Reelected to Cumann na mBan's executive at their 1917 convention, she was one of a number of influential nationalist women who signed a petition demanding self-determination for Ireland which was handed to President Woodrow Wilson by Hanna Sheehy-Skeffington (qv) in 1918. She became involved in 1917 in the National Aid Association and Volunteers Dependants Fund, very likely as a result of her painstaking forays across Dublin to deliver messages to families from men she had met in the GPO and who were now prisoners. In 1917 she fulfilled her personal ambition by opening in St Stephen's Green an Irish speaking school for girls, Scoil Bhríde, with Annie McHugh, who later married Ernest Blythe (qv). The school was raided by the military on several occasions, and not without reason as it was used by some Volunteers as a place to meet or conceal papers: Richard Mulcahy (qv), Desmond FitzGerald and Michael Collins (qv) all had keys, and Collins met Archbishop Patrick Clune (qv) there in October 1920. As a supporter of the Treaty, Gavan Duffy left Cumann na mBan and joined Cumann na Saoirse, the women's organisation which backed the Free State government.

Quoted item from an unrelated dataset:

Estimated by a model fitted to DFT

Crystal, Space group, Case, Method, Result
4H-silicon carbide, P6_3mc, complex of the F interstitial and a Ti atom occupying a C lattice site, surrogate HSE06, Eb (energy cost of separating the pair) for (Ti_C–F_i)× from Ti_C• + F_i′ 1.66 eV
β-gallium(III) oxide, -, complex of the Na interstitial and a Li atom occupying a Ga lattice site, surrogate HSE06, Eb (energy cost of separating the pair) for neutral defects 3.95 eV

After the civil war she ceased to be politically active and concentrated her energies on educational matters. Finance was a continual problem but in 1926 through the good offices of Ernest Blythe, now minister for finance, the school was amalgamated into the national school system, which entitled it to be publicly funded with a senior girls school attached. Her work with UCD's department of education began in 1926 when Scoil Bhríde was recognised for teacher training purposes. Until her retirement in 1956 she was a government supervisor and later lectured on the teaching of French. Having retired she devoted much of her time to the Legion of Mary and to a group which worked with French au pairs in Dublin. In 1948 she was awarded an honorary LLD by the NUI. She gave a lively and lengthy account of Cumann na mBan and the events of Easter Week to the Bureau of Military History, and a lecture on the same topic at UCD in March 1966 to mark the 50th anniversay of the Rising; this was subsequently published.
There is little doubt that her close friendship with Ernest Blythe influenced her political outlook and led to a cooling-off in relations with her brother. George Gavan Duffy (qv) was a prominent figure in the struggle for independence and a signatory of the Anglo-Irish Treaty. Appointed minister for foreign affairs in January 1922 he resigned in protest when the provisional government closed the dáil courts on the outbreak of civil war. A strong upholder of the rule of law, he voiced his opposition in the dáil to several of the more draconian emergency measures and thus became somewhat of a bête noire to the government. Prompted by Blythe, his sister made it clear that she also failed to understand his reservations. Thereafter, up to the time of his death in 1951, they met only on formal family occasions.
Louise Gavan Duffy died 12 October 1969, unmarried, at her home, 7 Kenilworth Square, Dublin and was buried in the family plot in Glasnevin cemetery.